Knowledge Distillation Driven Semantic NOMA for Image Transmission with Diffusion Model
Qifei Wang, Zhen Gao, Shuo Sun, Zhijin Qin, Xiaodong Xu, Meixia Tao
TL;DR
The paper tackles uplink multi-user image transmission under semantic NOMA by proposing KDD-SemNOMA, a framework that couples a ConvNeXt-based DeepJSCC with an Enhanced AF-Module for robust channel adaptation. It introduces a teacher-student knowledge distillation scheme to transfer interference-free feature knowledge from an orthogonal-channel teacher to a SemNOMA student, improving pixel fidelity without increasing inference cost. A diffusion-model-based two-stage refinement further enhances perceptual quality by leveraging generative priors and error contraction in the forward diffusion process. Empirical results on CIFAR-10 and FFHQ-256 show improved PSNR, SSIM, and perceptual metrics (LPIPS, FID) over state-of-the-art baselines under AWGN and Rayleigh channels, demonstrating strong potential for efficient, high-quality multi-user semantic image transmission in 6G scenarios.
Abstract
As a promising 6G enabler beyond conventional bit-level transmission, semantic communication can considerably reduce required bandwidth resources, while its combination with multiple access requires further exploration. This paper proposes a knowledge distillation-driven and diffusion-enhanced (KDD) semantic non-orthogonal multiple access (NOMA), named KDD-SemNOMA, for multi-user uplink wireless image transmission.
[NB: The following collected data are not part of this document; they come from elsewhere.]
Relaxed point defects in ZnGeN2 (C222)

Each is one defect in a periodic cell, named by the atoms that it adds and removes. Nearby atoms may have rearranged, and its site needn't be the most stable one. Unless it was free, the lattice is the bulk crystal's, which may come from another functional.

Zn in place of one N atom (Ge18N35Zn19, charge -1), loosely relaxed in r2SCAN:
72
Lattice="6.5661 -6.8659 0 -6.5661 -6.8659 0 0 4.5773 -9.0244" pbc="T T T"
Ge -2.168 -6.851 -8.983
Zn 0.003 -4.6 -9.019
N 3.293 -5.7 -8.085
N -3.178 -3.47 -8.089
N 3.273 -1.133 -8.027
Zn 1.048 -8.237 -7.876
N 5.38 -3.585 -7.861
N 1.103 -3.309 -7.882
N -1.079 -1.236 -7.884
N 1.118 1.285 -7.863
N -1.14 -5.789 -7.839
Zn 2.219 -4.587 -6.799
Ge 0.006 -2.277 -6.779
Zn 4.376 -2.249 -6.753
Zn -2.232 0.019 -6.817
Zn 2.216 0.017 -6.75
Ge 0.001 2.326 -6.78
Zn -2.212 -4.596 -6.721
Ge -0.046 -6.818 -6.636
Zn -4.175 -2.614 -6.609
N -1.119 -3.287 -5.669
N 1.105 -1.252 -5.659
N -1.103 1.256 -5.685
N 1.098 -5.711 -5.592
N -5.495 -3.604 -5.551
N -1.226 -7.848 -5.548
N 3.289 -3.423 -5.506
N -3.304 -1.137 -5.534
N -3.318 -5.703 -5.439
Zn -0.035 -9.113 -4.529
Ge 2.161 -6.823 -4.546
Ge 4.397 -4.57 -4.535
Zn -0.031 -4.543 -4.504
Ge -2.179 -2.254 -4.521
Ge 2.185 -2.292 -4.515
Zn 0.002 0.016 -4.522
Ge -2.246 -6.85 -4.422
Ge -4.419 -4.606 -4.42
N -3.343 -8.013 -3.468
N 3.309 -5.728 -3.549
N -3.274 -3.405 -3.537
N -1.119 -10.408 -3.365
N 1.104 -7.858 -3.402
N -1.088 -5.813 -3.364
N 1.117 -3.352 -3.394
N -1.092 -1.248 -3.364
N -5.492 -5.643 -3.293
Zn 2.223 -9.086 -2.315
Ge 0.013 -6.849 -2.273
Zn 4.359 -6.843 -2.269
Zn 2.245 -4.58 -2.271
Zn -2.159 -4.53 -2.298
Ge 0.02 -2.332 -2.312
Ge -0.009 -11.409 -2.244
Zn -2.215 -9.151 -2.247
Zn -4.352 -6.846 -2.174
N 1.11 -10.305 -1.26
N -1.069 -7.898 -1.173
N 1.116 -5.817 -1.161
N -1.081 -3.303 -1.165
N 1.14 -1.354 -1.235
N -3.156 -5.681 -1.085
N 5.475 -5.597 -1.12
N 3.293 -7.978 -1.003
N 3.294 -3.447 -0.98
Zn -0.166 -0.285 -0.223
Ge -4.377 -4.537 -0.108
Ge -4.37 -9.145 -0.005
Ge 2.181 -6.853 -0.002
Ge -2.139 -6.833 -0.048
Zn 0.02 -4.553 -0.007
Ge -2.2 -2.3 -0.026

Zn in place of one N atom (Ge18N35Zn19, charge -3), loosely relaxed in r2SCAN:
72
Lattice="6.5661 -6.8659 0 -6.5661 -6.8659 0 0 4.5773 -9.0244" pbc="T T T"
Ge -2.177 -6.835 -9.008
N 3.272 -5.693 -8.106
N -3.166 -3.484 -8.089
N 3.257 -1.117 -8.045
Zn 1.032 -8.252 -7.85
N -1.183 -5.751 -7.857
N 5.361 -3.587 -7.889
N 1.089 -3.302 -7.899
N -1.089 -1.227 -7.894
N 1.109 1.289 -7.871
Zn 2.202 -4.588 -6.816
Ge -0.006 -2.271 -6.79
Zn 4.378 -2.234 -6.785
Zn -2.254 0.031 -6.83
Zn 2.208 0.03 -6.762
Ge 0.003 2.359 -6.799
Ge -0.076 -6.826 -6.701
Zn -2.228 -4.577 -6.706
Zn -4.17 -2.533 -6.629
N -1.119 -3.277 -5.666
N 1.092 -1.238 -5.672
N -1.107 1.275 -5.706
N -1.251 -7.833 -5.559
N 1.06 -5.704 -5.622
N -5.476 -3.594 -5.565
N 3.275 -3.404 -5.536
N -3.269 -1.117 -5.51
N -3.329 -5.699 -5.439
Zn -0.029 -9.094 -4.567
Ge 2.142 -6.814 -4.587
Ge 4.386 -4.551 -4.559
Zn -0.039 -4.539 -4.513
Ge 2.171 -2.282 -4.53
Ge -2.168 -2.236 -4.501
Zn -0.016 0.034 -4.532
Ge -2.258 -6.845 -4.425
Ge -4.43 -4.597 -4.421
N 3.28 -5.703 -3.583
N -3.363 -8.005 -3.472
N -3.275 -3.405 -3.536
N -1.123 -10.377 -3.399
N 1.093 -7.847 -3.419
N -1.103 -5.803 -3.368
N 1.106 -3.343 -3.406
N -5.507 -5.641 -3.297
N -1.076 -1.228 -3.349
Ge -0.031 -11.395 -2.259
Zn -2.228 -9.15 -2.257
Zn 2.201 -9.088 -2.327
Ge 0 -6.847 -2.286
Zn 4.325 -6.833 -2.31
Zn 2.235 -4.572 -2.288
Zn -2.175 -4.528 -2.294
Ge 0.022 -2.321 -2.303
Zn -4.381 -6.841 -2.17
N 1.097 -10.308 -1.266
N -1.084 -7.89 -1.183
N 1.1 -5.806 -1.176
N 5.399 -5.569 -1.196
N -1.088 -3.304 -1.172
N 1.118 -1.34 -1.218
N -3.169 -5.682 -1.09
N 3.275 -7.97 -1.026
N 3.266 -3.435 -0.998
Zn -0.189 -0.204 -0.23
Ge -4.417 -4.581 -0.072
Zn -0.014 -9.176 -0.012
Ge -4.375 -9.127 -0.002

Specifically, to ensure robust feature transmission across diverse transmission conditions, we firstly develop a ConvNeXt-based deep joint source and channel coding architecture with enhanced adaptive feature module. This module incorporates signal-to-noise ratio and channel state information to dynamically adapt to additive white Gaussian noise and Rayleigh fading channels. Furthermore, to improve image restoration quality without inference overhead, we introduce a two-stage knowledge distillation strategy, i.e., a teacher model, trained on interference-free orthogonal transmission, guides a student model via feature affinity distillation and cross-head prediction distillation. Moreover, a diffusion model-based refinement stage leverages generative priors to transform initial SemNOMA outputs into high-fidelity images with enhanced perceptual quality. Extensive experiments on CIFAR-10 and FFHQ-256 datasets demonstrate superior performance over state-of-the-art methods, delivering satisfactory reconstruction performance even at extremely poor channel conditions. These results highlight the advantages in both pixel-level accuracy and perceptual metrics, effectively mitigating interference and enabling high-quality image recovery.